`N_(2)` undergoes photochemical dissociation into one normal `N-`atom and one `N-`atom having `0.1eV`more energy than normal `N-`atom. The dissociation of `N_(2)` into two normal atom of `N` requires `289.5 KJ//mol` energy. The maximum wavelength effective for photochemical dissociation of `N_(2)` in `nm` is `P nm` (`1 eV = 96.5` KJ/mol). Find the value of `(P)/(100)`.

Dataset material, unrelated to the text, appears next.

["Al", 0.6898, 0.372, 0.7726], ["O", 0.704, 0.1916, 0.6935], ["O", 0.5065, 0.5049, 0.6502], ["O", 0.3711, 0.06, 0.7018], ["Al", 0.2241, 0.2346, 0.8435], ["Al", 0.905, 0.9013, 0.7788], ["O", 0.8464, 0.7002, 0.9649], ["O", 0.8112, 0.1608, 0.7515], ["O", 0.0858, 0.6687, 0.9155], ["O", 0.1572, 0.8271, 0.9644], ["Al", 0.2923, 0.993, 0.9439], ["Al", 0.6598, 0.6434, 0.738], ["Al", 0.169, 0.5962, 0.9401], ["Al", 0.7581, 0.7689, 0.8806], ["Al", 0.968, 0.4984, 0.7937], ["O", 0.3381, 0.603, 0.7002], ["Al", 0.4378, 0.3586, 0.7847], ["O", 0.8245, 0.1518, 0.964], ["O", 0.8605, 0.0143, 0.8], ["O", 0.6765, 0.3398, 0.6511], ["Al", 0.9821, 0.9669, 0.7153], ["O", 0.6111, 0.473, 0.7576], ["O", 0.3338, 0.6385, 0.6493], ["Al", 0.7009, 0.7103, 0.9436], ["O", 0.6814, 0.8421, 0.9651], ["O", 0.1173, 0.6792, 0.8008], ["O", 0.6708, 0.1018, 0.915], ["Al", 0.7355, 0.498, 0.8912], ["O", 0.9969, 0.0171, 0.9644], ["O", 0.8924, 0.4391, 0.7575], ["O", 0.5252, 0.3212, 0.6948], ["O", 0.0129, 0.0079, 0.6489], ["Al", 0.3349, 0.4397, 0.9387], ["Al", 0.518, 0.5193, 0.846], ["Al", 0.8168, 0.1486, 0.7922], ["O", 0.8174, 0.6626, 0.9136], ["O", 0.0166, 0.5078, 0.9632], ["Al", 0.1271, 0.1512, 0.9395], ["O", 0.9342, 0.8876, 0.8709], ["Al", 0.8993, 0.7064, 0.6919], ["O", 0.3279, 0.8098, 0.7511], ["O", 0.7359, 0.7496, 0.7763], ["O", 0.931, 0.3258, 0.8103], ["Al", 0.5821, 0.1876, 0.9332], ["O", 0.5124, 0.5367, 0.9586], ["O", 0.2833, 0.1332, 0.9644], ["O", 0.3508, 0.1535, 0.6507], ["O", 0.5827, 0.2102, 0.7464], ["O", 0.8462, 0.1535, 0.651], ["O", 0.8754, 0.489, 0.8717], ["Ga", 0.804, 0.341, 0.8403], ["O", 0.1033, 0.3293, 0.7581], ["Al", 0.2087, 0.005, 0.6781], ["O", 0.6048, 0.212, 0.852], ["Al", 0.1106, 0.9421, 0.8807], ["O", 0.2477, 0.1034, 0.8671], ["Al", 0.9957, 0.7513, 0.9366], ["O", 0.4967, 0.5245, 0.807], ["O", 0.6784, 0.5879, 0.8661], ["Al", 0.9956, 0.2072, 0.8758], ["Ga", 0.7854, 0.0261, 0.9327], ["O", 0.1117, 0.8026, 0.8595], ["O", 0.8685, 0.0332, 0.6967], ["O", 0.1153, 0.9363, 0.9205], ["O", 0.9993, 0.384, 0.7014], ["Al", 0.6512, 0.1069, 0.7302], ["Al", 0.8443, 0.3767, 0.6802], ["O", 0.1394, 0.1235, 0.6966], ["Al", 0.8994, 0.9489, 0.8348], ["O", 0.4466, 0.6248, 0.8619], ["Al", 0.0187, 0.1469, 0.6719], ["O", 0.3198, 0.6705, 0.964], ["O", 0.4146, 0.3458, 0.8581], ["Ga", 0.4262, 0.7548, 0.7277], ["O", 0.061, 0.8632, 0.6985], ["O", 0.0278, 0.1225, 0.8452], ["O", 0.6363, 0.828, 0.6547], ["O", 0.1846, 0.3281, 0.9633], ["O", 0.1754, 0.3449, 0.8682], ["O", 0.6402, 0.0896, 0.8023], ["Al", 0.163, 0.2102, 0.7659], ["O", 0.8175, 0.6673, 0.6536], ["Al", 0.5287, 0.8038, 0.8457], ["Al", 0.2686, 0.5267, 0.8763], ["Ga", 0.168, 0.498, 0.6759], ["O", 0.9809, 0.134, 0.9131], ["O",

To solve the problem, we will follow these steps: ### Step 1: Convert the dissociation energy from kJ/mol to eV The dissociation energy for \( N_2 \) is given as \( 289.5 \, \text{kJ/mol} \). We need to convert this energy into electron volts (eV) using the conversion factor \( 1 \, \text{eV} = 96.5 \, \text{kJ/mol} \). \[ \text{Energy in eV} = \frac{289.5 \, \text{kJ/mol}}{96.5 \, \text{kJ/mol/eV}} = 3.0 \, \text{eV} \] ### Step 2: Account for the additional energy of the excited atom The problem states that one of the nitrogen atoms has an additional \( 0.1 \, \text{eV} \) of energy. Therefore, the total energy required for the dissociation of \( N_2 \) into two nitrogen atoms (one in the ground state and one in the excited state) is: \[ \text{Total energy} = 3.0 \, \text{eV} + 0.1 \, \text{eV} = 3.1 \, \text{eV} \] ### Step 3: Use the energy-wavelength relationship The energy of a photon is related to its wavelength by the equation: \[ E = \frac{hc}{\lambda} \] Where: - \( E \) is the energy in eV, - \( h \) is Planck's constant (\( 4.1357 \times 10^{-15} \, \text{eV s} \)), - \( c \) is the speed of light (\( 3 \times 10^8 \, \text{m/s} \)), - \( \lambda \) is the wavelength in meters. Rearranging this equation to solve for \( \lambda \): \[ \lambda = \frac{hc}{E} \] ### Step 4: Calculate the wavelength in nanometers Substituting the values into the equation, we first convert \( hc \) into eV·nm for convenience. The value of \( hc \) in eV·nm is approximately \( 1240 \, \text{eV·nm} \). Now substituting \( E = 3.1 \, \text{eV} \): \[ \lambda = \frac{1240 \, \text{eV·nm}}{3.1 \, \text{eV}} \approx 400 \, \text{nm} \] ### Step 5: Find the value of \( P/100 \) According to the problem, \( P \) is the wavelength in nanometers, which we found to be \( 400 \, \text{nm} \). Thus: \[ \frac{P}{100} = \frac{400}{100} = 4 \] ### Final Answer The value of \( \frac{P}{100} \) is \( 4 \). ---